Assignment: Wherever the string "yield" appears in the entries below, return the line that holds it.

Material for this exercise:

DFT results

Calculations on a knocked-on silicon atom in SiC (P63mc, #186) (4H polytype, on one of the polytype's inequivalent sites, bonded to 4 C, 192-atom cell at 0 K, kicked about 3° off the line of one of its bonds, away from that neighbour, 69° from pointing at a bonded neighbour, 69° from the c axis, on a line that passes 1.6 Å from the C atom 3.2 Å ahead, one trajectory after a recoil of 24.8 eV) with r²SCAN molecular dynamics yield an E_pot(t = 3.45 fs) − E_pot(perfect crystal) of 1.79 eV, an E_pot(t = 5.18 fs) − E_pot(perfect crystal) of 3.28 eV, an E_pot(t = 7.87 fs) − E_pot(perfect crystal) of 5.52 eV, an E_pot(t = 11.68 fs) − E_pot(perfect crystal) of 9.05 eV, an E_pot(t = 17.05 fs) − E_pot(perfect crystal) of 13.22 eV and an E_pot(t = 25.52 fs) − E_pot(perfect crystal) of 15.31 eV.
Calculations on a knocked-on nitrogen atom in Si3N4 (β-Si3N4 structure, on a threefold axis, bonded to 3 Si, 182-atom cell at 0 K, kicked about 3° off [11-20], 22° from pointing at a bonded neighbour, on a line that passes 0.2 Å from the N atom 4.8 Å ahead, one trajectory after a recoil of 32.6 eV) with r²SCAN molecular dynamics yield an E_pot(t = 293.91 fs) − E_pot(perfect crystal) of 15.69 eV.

...

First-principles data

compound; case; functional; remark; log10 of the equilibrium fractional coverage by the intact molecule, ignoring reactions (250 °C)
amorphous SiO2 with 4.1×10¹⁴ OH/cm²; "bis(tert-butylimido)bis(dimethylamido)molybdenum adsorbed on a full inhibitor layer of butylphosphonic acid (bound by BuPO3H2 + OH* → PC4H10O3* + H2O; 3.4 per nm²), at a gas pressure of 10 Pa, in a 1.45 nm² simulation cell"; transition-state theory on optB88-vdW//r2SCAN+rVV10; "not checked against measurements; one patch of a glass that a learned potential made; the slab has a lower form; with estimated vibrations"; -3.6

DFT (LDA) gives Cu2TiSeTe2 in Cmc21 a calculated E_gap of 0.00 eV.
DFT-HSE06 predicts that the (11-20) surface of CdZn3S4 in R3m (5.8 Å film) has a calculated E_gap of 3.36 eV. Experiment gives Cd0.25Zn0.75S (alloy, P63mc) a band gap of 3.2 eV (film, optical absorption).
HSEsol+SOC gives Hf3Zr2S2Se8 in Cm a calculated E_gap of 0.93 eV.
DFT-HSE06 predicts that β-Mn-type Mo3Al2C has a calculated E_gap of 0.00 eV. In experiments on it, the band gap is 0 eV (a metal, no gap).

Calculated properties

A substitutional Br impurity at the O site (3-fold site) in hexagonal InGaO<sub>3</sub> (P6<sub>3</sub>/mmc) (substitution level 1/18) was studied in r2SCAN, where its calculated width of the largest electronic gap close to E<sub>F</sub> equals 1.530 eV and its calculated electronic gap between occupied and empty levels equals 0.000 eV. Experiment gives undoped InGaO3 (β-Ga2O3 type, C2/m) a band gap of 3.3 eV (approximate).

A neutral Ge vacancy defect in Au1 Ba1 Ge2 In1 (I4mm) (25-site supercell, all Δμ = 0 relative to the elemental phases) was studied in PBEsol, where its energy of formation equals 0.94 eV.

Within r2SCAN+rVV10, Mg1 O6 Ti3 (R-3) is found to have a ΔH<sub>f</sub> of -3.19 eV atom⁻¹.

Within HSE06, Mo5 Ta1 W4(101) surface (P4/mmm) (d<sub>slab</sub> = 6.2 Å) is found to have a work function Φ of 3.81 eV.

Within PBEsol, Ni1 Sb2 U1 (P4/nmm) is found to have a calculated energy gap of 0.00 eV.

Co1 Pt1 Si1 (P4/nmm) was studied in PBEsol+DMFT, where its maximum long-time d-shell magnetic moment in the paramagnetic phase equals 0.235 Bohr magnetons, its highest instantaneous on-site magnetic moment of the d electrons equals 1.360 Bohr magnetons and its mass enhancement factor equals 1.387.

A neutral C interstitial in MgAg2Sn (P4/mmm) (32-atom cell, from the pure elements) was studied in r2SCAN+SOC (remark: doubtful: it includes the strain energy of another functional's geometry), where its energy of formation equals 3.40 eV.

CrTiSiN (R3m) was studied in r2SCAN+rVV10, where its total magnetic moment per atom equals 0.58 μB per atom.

* * *

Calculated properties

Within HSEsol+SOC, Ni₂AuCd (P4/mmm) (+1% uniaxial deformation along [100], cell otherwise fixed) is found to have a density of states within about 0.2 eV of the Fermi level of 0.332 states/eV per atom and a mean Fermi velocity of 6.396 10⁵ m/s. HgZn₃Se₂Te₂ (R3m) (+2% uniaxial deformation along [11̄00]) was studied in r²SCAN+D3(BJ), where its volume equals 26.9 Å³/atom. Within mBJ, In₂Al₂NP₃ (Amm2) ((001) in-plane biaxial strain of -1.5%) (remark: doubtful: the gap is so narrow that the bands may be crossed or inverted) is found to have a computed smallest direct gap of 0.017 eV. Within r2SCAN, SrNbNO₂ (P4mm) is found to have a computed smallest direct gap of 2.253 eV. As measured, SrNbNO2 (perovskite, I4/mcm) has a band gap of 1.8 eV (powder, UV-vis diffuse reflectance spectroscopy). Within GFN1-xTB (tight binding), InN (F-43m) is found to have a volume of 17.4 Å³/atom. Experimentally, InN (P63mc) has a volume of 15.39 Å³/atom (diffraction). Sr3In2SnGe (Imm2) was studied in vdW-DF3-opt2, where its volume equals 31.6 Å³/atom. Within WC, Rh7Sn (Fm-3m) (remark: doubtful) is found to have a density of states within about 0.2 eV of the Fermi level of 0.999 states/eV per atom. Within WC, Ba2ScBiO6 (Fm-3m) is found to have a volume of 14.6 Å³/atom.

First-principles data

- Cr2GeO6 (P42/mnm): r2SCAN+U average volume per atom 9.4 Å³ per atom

Exercise solution:
Calculations on a knocked-on silicon atom in SiC (P63mc, #186) (4H polytype, on one of the polytype's inequivalent sites, bonded to 4 C, 192-atom cell at 0 K, kicked about 3° off the line of one of its bonds, away from that neighbour, 69° from pointing at a bonded neighbour, 69° from the c axis, on a line that passes 1.6 Å from the C atom 3.2 Å ahead, one trajectory after a recoil of 24.8 eV) with r²SCAN molecular dynamics yield an E_pot(t = 3.45 fs) − E_pot(perfect crystal) of 1.79 eV, an E_pot(t = 5.18 fs) − E_pot(perfect crystal) of 3.28 eV, an E_pot(t = 7.87 fs) − E_pot(perfect crystal) of 5.52 eV, an E_pot(t = 11.68 fs) − E_pot(perfect crystal) of 9.05 eV, an E_pot(t = 17.05 fs) − E_pot(perfect crystal) of 13.22 eV and an E_pot(t = 25.52 fs) − E_pot(perfect crystal) of 15.31 eV.
Calculations on a knocked-on nitrogen atom in Si3N4 (β-Si3N4 structure, on a threefold axis, bonded to 3 Si, 182-atom cell at 0 K, kicked about 3° off [11-20], 22° from pointing at a bonded neighbour, on a line that passes 0.2 Å from the N atom 4.8 Å ahead, one trajectory after a recoil of 32.6 eV) with r²SCAN molecular dynamics yield an E_pot(t = 293.91 fs) − E_pot(perfect crystal) of 15.69 eV.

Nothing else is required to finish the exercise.